06/15/2005: And it was made here, by the way....
Over at Slate, Christopher Kelly takes Memphis filmmaker Craig Brewer's soon-to-be-released film Hustle and Flow as the starting point for some musings on the rise of "the indie blockbuster": The Pimp Who Saved Hollywood.
Those who enjoy debating whether American independent filmmaking has become completely co-opted by the Hollywood monolith, or merely 97 percent co-opted, would have had a grand ol' time at the premiere party for Craig Brewer's Hustle & Flow (Paramount Classics, opening July 13) at this year's Sundance Film Festival.
It had been a sluggish first few days for the dramatic features, with the usual mixture of allegorical dramas starring slow-moving turtles and quirky comedies starring thumb-sucking teenagers. But suddenly a palpable Sundance buzz was in the air. Hustle & Flow—a drama about a Memphis pimp named DJay (the gifted Terrence Howard, late of Crash) who dreams of becoming a hip-hop star—had brought the crowd to its feet that evening at the Park City Racquet Club. And now hundreds of partygoers huddled around heat lamps in the freezing cold, asking all the familiar questions: How much might the movie sell for? How much could it gross theatrically? And how big a windfall did its producer, John Singleton (of Boyz n the Hood fame), stand to reap? (Singleton and producing partner Stephanie Allain financed Hustle & Flow out of pocket, for about $3 million, after shopping the project around and reportedly getting turned down by every studio in town.)

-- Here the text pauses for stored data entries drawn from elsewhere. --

First-principles data

1. monoclinic Cs2TlSn2 [#15]: DFT-PBE formation energy -0.2 eV per atom
2. RbKVO3 [Cmcm]: DFT-r2SCAN (remark: the magnetic order is undecided) net magnetic moment 0.2 μB per atom
3. triclinic Lu4B2O9 [#1]: PBE0 volume 12 Å³ per atom
4. orthorhombic Ac3O4(N3) [#65]: r²SCANh theoretical least direct gap 4.13 eV, density 7.18 g/cm³
5. rhombohedral Li6OsO6 [#148]: DFT-r2SCAN volume 9 Å³ per atom
6. Mn2Ni4AlGe [R-3m]: DFT-r2SCAN density 7.70 g/cm³, energy above competing phases 8 meV/atom, cohesive energy 4.46 eV/atom, states at Fermi level 0.56 per eV per atom
7. rhombohedral Ba4Mn2TiSiO12 [#166]: DFT-r2SCAN volume 13 Å³ per atom
8. monoclinic NaLiTiO3 [#5]: DFT-HSE06 formation energy -2.6 eV per atom
9. trigonal Mn3Nb6O11 [#164]: r²SCAN+U theoretical band gap 0.6 eV
10. orthorhombic LaNiPt4 [#65]: DFT-r2SCAN net magnetic moment 0.2 μB per atom
11. SiP2O7 [R-3]: G0W0@r²SCAN least direct gap by G0W0 from r2SCAN 10.57 eV, excess of the least direct gap over the band gap by G0W0 from r2SCAN 0.55 eV
12. monoclinic NaCaLa2Sb3 [#9]: r²SCAN+rVV10 net magnetic moment 0.0 μB per atom
13. tetragonal TlSr2CoO5 [#123]: r²SCAN+U net magnetic moment 0.0 μB per atom
14. orthorhombic FeVO3(OH) [#31]: r²SCAN+U formation energy -1.9 eV per atom
15. NaLaAs2 [Cmcm]: DFT-PBE net magnetic moment 0.0 μB per atom
16. monoclinic Zn(OH)2 [#4]: r²SCAN+rVV10 density 3.94 g/cm³, cohesive energy 3.69 eV/atom [observed: Zn(OH)2 (orthorhombic, P212121): density 3.053 g/cm³ (298 K)]
17. monoclinic BiHgS2Br [#12]: DFT-r2SCAN net magnetic moment 0.0 μB per atom
18. monoclinic MgV2O6 [#12]: DFT-PBE formation energy -2.5 eV per atom
19. trigonal LiTiTe2 [#164]: DFT-r2SCAN (remark: the magnetic order is undecided) net magnetic moment 0.2 μB per atom
20. monoclinic AgBiSeBr2 [#12]: HSE06+D3 formation energy -0.5 eV per atom
21. LiFeCl4 [P-42c]: DFT-HSE06 theoretical band gap 3.7 eV
22. triclinic CuMnF6 [#2], element: Li: r²SCAN+U mean binding energy of Li in the voids 4.68 eV per atom, mean voltage on filling with Li 4.68 V, swelling on filling with Li 11.4 %, Li atoms taken up per formula unit 1, energy above rivals once filled with Li 38 meV per atom
23. orthorhombic ordered W0.25Mo0.75Si2 [#21]: DFT-r2SCAN formation energy -0.4 eV per atom
24. tetragonal CrCl [#119]: DFT-r2SCAN largest atomic moment 3.86 μB, magnetisation 0.00 T, lead of parallel spins over the best other order -202 meV per magnetic atom
25. cubic CaCdSn [#216]: DFT-r2SCAN density 5.36 g/cm³, cohesive energy 2.63 eV/atom, states at Fermi level 0.09 per eV per atom
26. tetragonal SrAg2SiS4 [#121]: DFT-HSE06 net magnetic moment 0.0 μB per atom
27. tetragonal UIr2AlSi [#129]: DFT-r2SCAN density 13.06 g/cm³, cohesive energy 6.53 eV/atom, states at Fermi level 0.681 per eV per atom
28. KCuTe [I4/mmm]: DFT-PBE theoretical least direct gap 0.75 eV
29. ReOCl3 [P21/c]: r²SCAN+rVV10 volume 22 Å³ per atom
30. orthorhombic KHgCd [#62]: DFT-r2SCAN net magnetic moment 0.0 μB per atom
31. hexagonal ZrNi5 [#191]: DFT-PBE largest atomic moment 0.29 μB, magnetisation 0.17 T, size of the spin polarisation at Fermi level 33 %, lead of parallel spins over the best other order 4 meV per magnetic atom
32. tetragonal ThAsTe [#129]: DFT-PBE volume 28 Å³ per atom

Calculated properties

body-centered cubic ruthenium, under an applied pressure of 4 GPa
functional: GFN1-xTB (tight binding)
H − H_hcp: 583.1 meV/atom

L12 Pt3Zn (space group Pm-3m)
functional: DFT-PBE
DOS within ~0.2 eV of E_F: 0.975 states/eV per atom
arithmetic mean of the Voigt and Reuss shear moduli: 69.27 GPa
polycrystalline Young's modulus (Hill): 187.5 GPa
elastic stiffness constant C11: 271.7 GPa
elastic stiffness constant C12: 183.6 GPa
elastic stiffness constant C44: 93.81 GPa

Na4IrO4 (space group I4/m)
functional: MACE-MPA-0 (machine-learned potential)
ΔE_f: -1.39 eV atom⁻¹

brucite-type H2CoO2, (0001) in-plane biaxial strain of -0.5%
functional: LDA+U
net magnetization: 0.60 μB/atom

SiSn (space group Cm)
functional: PET-MAD-S 1.6 (machine-learned potential)
average volume per atom: 26.9 Å³ per atom

intermetallic IrNiCu (space group P3m1)
functional: vdW-DF2
DOS within ~0.2 eV of E_F: 1.248 states/eV per atom
average v_F: 2.729 10⁵ m/s
spin polarization near E_F: -20.43 %
largest local spin magnetic moment μ_spin: 0.538 μB

InAlPAs (space group R3m), -1.5% biaxial strain in the (0001) plane
functional: DFT-PBEsol
hole effective mass m_h* harmonically averaged over directions: 0.160 m_0
strain energy per atom: 4.987 meV/atom
average of the two in-plane principal stresses (tension taken as positive): -2.238 GPa

In4Se3S (space group P3m1)
functional: SevenNet-l3i5+D3(BJ) (machine-learned potential)
lowest zone-center optical phonon frequency (negative if imaginary): 17.86 cm^-1

AsTaF8 (space group Cmmm)
functional: optB88-vdW
remark: doubtful
hole effective mass m_h* harmonically averaged over directions: 2.827 m_0

HfZrS3Se (space group P3m1), +3.6% biaxial strain in (0001), no Poisson relaxation
functional: MACE-MPA-0+D3(BJ) (machine-learned potential)
lowest zone-center optical phonon frequency (negative if imaginary): 19.82 cm^-1

InGaAsSb (space group R3m), (10-10) in-plane biaxial strain of +1%
functional: MACE-MPA-0 (machine-learned potential)
strain energy per atom: 1.456 meV/atom
average of the two in-plane principal stresses (tension taken as positive): 0.768 GPa

lithium bismuthate (space group R-3c)
functional: DFT-PBEsol
remark: doubtful
hole effective mass m_h* harmonically averaged over directions: 2.998 m_0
Computed values

Calculations on RhCu4 in R-3m with r2SCAN (remark: the magnetic order is undecided) yield a net spin moment of 0.05 μ_B/atom. Calculations on CaZrNi2As2 in P-3m1 with r2SCAN+rVV10 yield an average volume per atom of 17.3 Å3/atom. With the study of a defect (r2SCAN, against HSE06's band edges), we obtain for a Cr substitutional on Si in Be<sub>2</sub>SnSiAs<sub>4</sub> in I-4 a ΔE<sub>f</sub> of the defect at midgap under optimal growth conditions for its formation of 1.12 eV and a ΔH<sub>f</sub> of the defect at E<sub>F</sub> = E<sub>VBM</sub> + E<sub>g</sub>/2 on its energetically preferred site, in its most favorable growth limit of 1.12 eV. Calculations on a neutral In monovacancy in dysprosium indium telluride (Dy<sub>2</sub>InTe) in Cmcm (In-rich) with r2SCAN yield an E<sub>f</sub> of 2.63 eV.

One thing lost in all the excitement was the small matter of the movie itself—which is mostly just shameless, crowd-pleasing drivel. Howard burns with old-school charisma, but he's forced to play one embarrassing ghetto cliché after another: a pimp with a heart of gold (i.e., he smacks his bitches, but only when they deserve it), suffering through an early midlife crisis (i.e., he just can't see himself doing the pimp thing into his 40s). DJay's rise to superstardom is a dopey, Rocky-style wish-fulfillment fantasy, replete with musical numbers from the MTV Jams recycling bin. (Sample lyrics: "You know it's hard out there for a pimp / When you're trying to get money for the rent.") And Brewer hasn't quite figured out how to illustrate his lead character's misogyny without exulting in it: The camera gets in close to the actresses' jiggling backsides; the dialogue—including one soon-to-be-famous line about the constitution of a female pig's genitalia—is even more revolting.
The movie sold to Paramount Classics (partnering with MTV Films) for a reported $9 million; Singleton received an additional $7 million, earmarked for him to produce two more "indie," urban-set, youth-oriented dramas. The next indie sensation was born. Funny, though, that this "vision of what's hip and what Hollywood isn't doing," as Singleton has described it, should look exactly like what Hollywood's been doing for years.